Non-compete Agreement Ruled No Basis for Damages

Non-compete Agreement Ruled No Basis for Damages
Anthony Lin / New York Law Journal
December 21, 2006

A lawyer who signed a non-compete agreement with his former firm cannot claim damages on the grounds that the agreement is barred by New York state disciplinary rules, a Manhattan federal judge has ruled.

In 2001, New York's Rosenman & Colin acquired the practice of small intellectual property firm Helfgott & Karas, naming one of the latter's founders, Aaron B. Karas, to the position of counsel. Rosenman & Colin itself merged the following year with Chicago's Katten Muchin Zavis, forming the firm now known as Katten Muchin Rosenman.

Pursuant to an agreement, Karas, 76, stepped down from the firm in 2004 but was to continue to receive $200,000 a year for the next three years as long as he did not join another law firm.

Karas sued Katten Muchin in 2005 in Manhattan federal court, primarily over the firm's withholding of taxes on the $200,000. But he also claimed he was owed damages by the firm because the non-compete he signed was an "illegal restraint of trade."

Generally believed to be unconstitutional restraints on clients' rights to the counsel of their choice, agreements restricting a lawyer's practice are barred in New York by state disciplinary rule DR 2-108(A).

But Southern District Judge Sidney H. Stein said in a Dec. 8 decision that a violation of the disciplinary rule proscribing non-competes could not itself be the basis of a suit for damages.
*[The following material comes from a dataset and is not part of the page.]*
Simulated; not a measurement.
{"material": "amorphous Ta₅₈Y₃₁Hf₁₁ oxide", "nominal_atomic_percent": {"Hf": 3.51, "O": 68.1, "Ta": 18.5, "Y": 9.89}, "how_its_cells_were_made": "The learned potential PET-MAD-S 1.6 cooled 6 melts of about 99 atoms (starting temperature 4000 to 4500 K) at 89 to 99 K/ps, with its pressure corrected to DFT's, to 45% of their starting temperature, and then to 300 K in a few ps. VASP, in r²SCAN+rVV10 without spin, then relaxed each glass's atoms and volume at 0 K. Springs kept the hot anions from pairing. So fast a quench leaves more disorder than a real glass has, and the composition may really crystallise or unmix.", "cell": "Number 1 of 6. One cell's values scatter about the glass's.", "atoms_in_the_cell": {"Hf": 4, "O": 68, "Ta": 18, "Y": 10}, "structure": {"method": "A learned potential's quench, last relaxed in r²SCAN+rVV10 by our DFT code.", "cubic_cell_side_angstrom": 10.957, "positions_angstrom": {"Hf": [[6.74, 6.86, 6.76], [4.58, 1.9, 9.29], [7.17, 10.56, 5.88], [9.97, 3.36, 6.71]], "O": [[10.28, 8.6, 5.33], [3.95, 8.24, 9.91], [1.61, 10.31, 5.32], [6.83, 7.71, 8.71], [5.63, 10.76, 4.4], [10.21, 9.34, 7.7], [0.87, 0.45, 7.38], [10.21, 7.26, 9.27], [1.38, 6.03, 8.59], [3.34, 1.49, 5.32], [8.25, 7.99, 10.74], [1.99, 7.92, 6.68], [7.18, 0.45, 1.4], [8.15, 8.51, 2.3], [10.46, 5.26, 5.6], [0.8, 1.0, 10.29], [8.34, 3.8, 5.52], [1.22, 3.94, 3.12], [2.94, 7.55, 1.9], [2.23, 6.09, 4.5], [9.22, 5.19, 10.78], [10.33, 10.82, 4.11], [5.42, 2.31, 0.37], [6.77, 4.74, 0.06], [9.06, 0.51, 6.38], [4.27, 6.02, 10.93], [9.73, 4.73, 8.34], [4.54, 9.61, 1.95], [8.02, 2.9, 7.81], [3.75, 8.65, 4.54], [10.01, 1.76, 1.62], [6.12, 5.0, 5.75], [1.29, 1.08, 2.55], [4.4, 3.51, 4.62], [3.25, 5.33, 6.66], [0.55, 8.45, 3.07], [9.4, 3.62, 3.13], [7.61, 9.93, 7.86], [5.03, 3.03, 7.66], [3.9, 3.82, 9.84], [4.47, 4.5, 2.18], [4.06, 10.25, 7.2], [8.7, 7.24, 7.25], [5.92, 7.26, 1.66], [4.24, 1.07, 2.52], [9.86, 10.08, 1.59], [8.99, 10.26, 10.12], [6.16, 9.64, 0.04], [8.02, 9.75, 4.35], [9.77, 6.29, 2.87], [6.42, 1.68, 5.81], [6.36, 2.63, 3.26], [5.0, 6.52, 4.22], [7.86, 6.66, 4.89], [7.28, 5.0, 2.94], [6.84, 5.02, 8.19], [0.93, 6.06, 0.49], [1.08, 3.41, 7.21], [0.82, 3.71, 9.94], [4.06, 0.25, 10.49], [2.84, 1.55, 8.27], [6.36, 8.69, 5.97], [4.7, 7.24, 7.21], [0.03, 2.41, 5.1], [10.19, 2.05, 8.31], [1.67, 9.95, 1.07], [8.17, 2.62, 10.32], [6.13, 0.79, 8.86]], "Ta": [[1.02, 2.23, 8.79], [5.05, 1.61, 4.17], [8.98, 5.29, 4.32], [8.06, 9.68, 0.71], [4.36, 7.89, 0.79], [10.64, 10.4, 6.15], [2.69, 0.3, 6.6], [3.33, 7.15, 5.7], [0.05, 2.53, 3.22], [5.54, 4.83, 3.77], [9.76, 9.16, 3.51], [5.2, 0.28, 0.99], [0.12, 5.56, 9.92], [8.14, 4.28, 9.42], [4.95, 4.31, 0.38], [6.54, 3.41, 6.7], [0.41, 0.28, 1.02], [8.67, 8.41, 8.78]], "Y": [[8.35, 0.88, 8.75], [3.54, 6.08, 8.73], [1.14, 6.35, 2.62], [8.02, 6.43, 1.33], [2.25, 3.99, 5.37], [7.97, 2.63, 1.64], [5.4, 9.43, 8.73], [5.94, 8.57, 3.74], [2.42, 9.71, 3.14], [10.95, 7.09, 7.04]]}}, "density": {"method": "The volume that VASP's r²SCAN+rVV10 gave after the learned potential's quench.", "known_error": "It was 4% from the measured density (root mean square) in 45 oxide glasses and dense films.", "g_per_cm3": 7.51}, "thermal_conductivity": {"method": "Calculated by the harmonic theory of Allen and Feldman, in r²SCAN+rVV10 without spin, by our plane-wave PAW DFT code. That relaxed the cell's atoms again at its volume, to 0.003 eV/Å, and found its force constants by perturbation theory, at 500 eV and Γ. They were interpolated to 4×4×4 wavevectors, with the long-ranged forces of the Born charges. A mode's diffusivity sums its couplings to the others by the heat flux, and we gave that sum's delta function a Gaussian's standard deviation of 1.1 meV, which is four spacings of the lower half of the modes. The modes have Bose–Einstein statistics, and the structure is frozen at every temperature. Anharmonicity, the long free paths of sound waves, any electrons' heat and a film's interfaces are left out.", "known_error": "It usually reads low, and it failed its check on films. For about 55 bulk oxide glasses at room temperature, it gave a median 0.8 of the measured value, and 0.65 to 1.1 for eight in ten. About a quarter of those were measured as diffusivities, which we multiplied by our own heat capacities. For 19 oxide and nitride films the median was 0.8 too, but that range was 0.5 to 1.6, and it predicted the changes between one laboratory's films no better than assuming none. In–Zn and In–Ga–Zn oxides read 0.45 to 0.75, and no oxide of Hf or Zr could be checked. Other temperatures are nearly unchecked, and the cold values can be much lower still, as Si₃N₄'s was at 100 K.", "at_300_k_w_per_m_k": 0.766, "along_x_y_and_z_at_300_k_w_per_m_k": [0.693, 0.754, 0.851], "by_temperature_w_per_m_k": {"100 K": 0.39, "150 K": 0.532, "200 K": 0.635, "250 K": 0.711, "300 K": 0.766, "400 K": 0.836, "500 K": 0.876, "600 K": 0.9}}, "dielectric_response": {"method": "Perturbation theory in r²SCAN+rVV10 by our DFT code, on a shifted 2×2×2 mesh, with the ions' part from the harmonic modes at Γ. One soft mode can dominate that part in a cell.", "known_error": "These weren't themselves checked against measurements. In 356 oxide cells both constants were a median 2% above those of a method in VASP, whose static constant erred by about 25% against measured oxides. That one was 1.6 to 1.8 times too high for five of nine films with much La or Zr, and only 0.4 to 0.6 of the four highest measured constants, those of Nb₂O₅, SrTa₂O₆, LaLuO₃ and a bismuth borate.", "electronic_dielectric_constant": 4.23, "static_dielectric_constant": 18.6, "mean_born_charges_e": {"Hf": 4.98, "O": -2.41, "Ta": 5.69, "Y": 4.12}}, "run_times": ["r²SCAN+rVV10 relaxation, perturbation theory with a field and Allen–Feldman sums in our DFT code (100 atoms): 634 s on 16 vCPUs (AMD EPYC)."]}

The judge said New York law was clear that disciplinary rule violations could only be part of other claims, like breach-of-contract or legal malpractice. He distinguished Karas' claim from other cases involving DR 2-108(A) in which defendant law firms withheld money contractually owed to plaintiff lawyers on the grounds that the latter had violated non-compete agreements.

"The plaintiffs in those cases asserted contract claims for the money owed, and argued that the non-compete clauses posed no bar to their claims because the non-compete clauses were invalid pursuant to DR 2-108(A)," Judge Stein wrote in Karas v. Katten Muchin Zavis Rosenman, 04 Civ. 9570.

In contrast, he said, Karas had no similar claims because Katten Muchin had paid him as contracted. "Rather, he is seeking money owed as a result of his having refrained from competition pursuant to a provision that violates DR 2-108(A)," Judge Stein wrote. "He points to no authority that New York law provides such a right of action."

Judge Stein also rejected Karas' contention that the disciplinary rule violation itself constituted a breach of contract. "The existence of a void-for-public-policy provision in a contract is a violation of public policy, not a breach of the contract in which it is contained," the judge wrote.

Karas had initially brought breach-of-contract and tortious interference claims related to Katten Muchin's withholding of taxes on his $200,000 payments. He claimed the firm was not entitled to withhold because the money did not constitute wages but was consideration for his agreement not to compete.

Judge Stein dismissed those claims in January on the grounds that Karas was improperly seeking to impede the collection of taxes. The lawyer also had sought declaratory judgment that the non-compete was invalid, but the judge said the request was moot because Katten Muchin formally released Karas from the pact in March. Both Karas and Katten Muchin appeared pro se.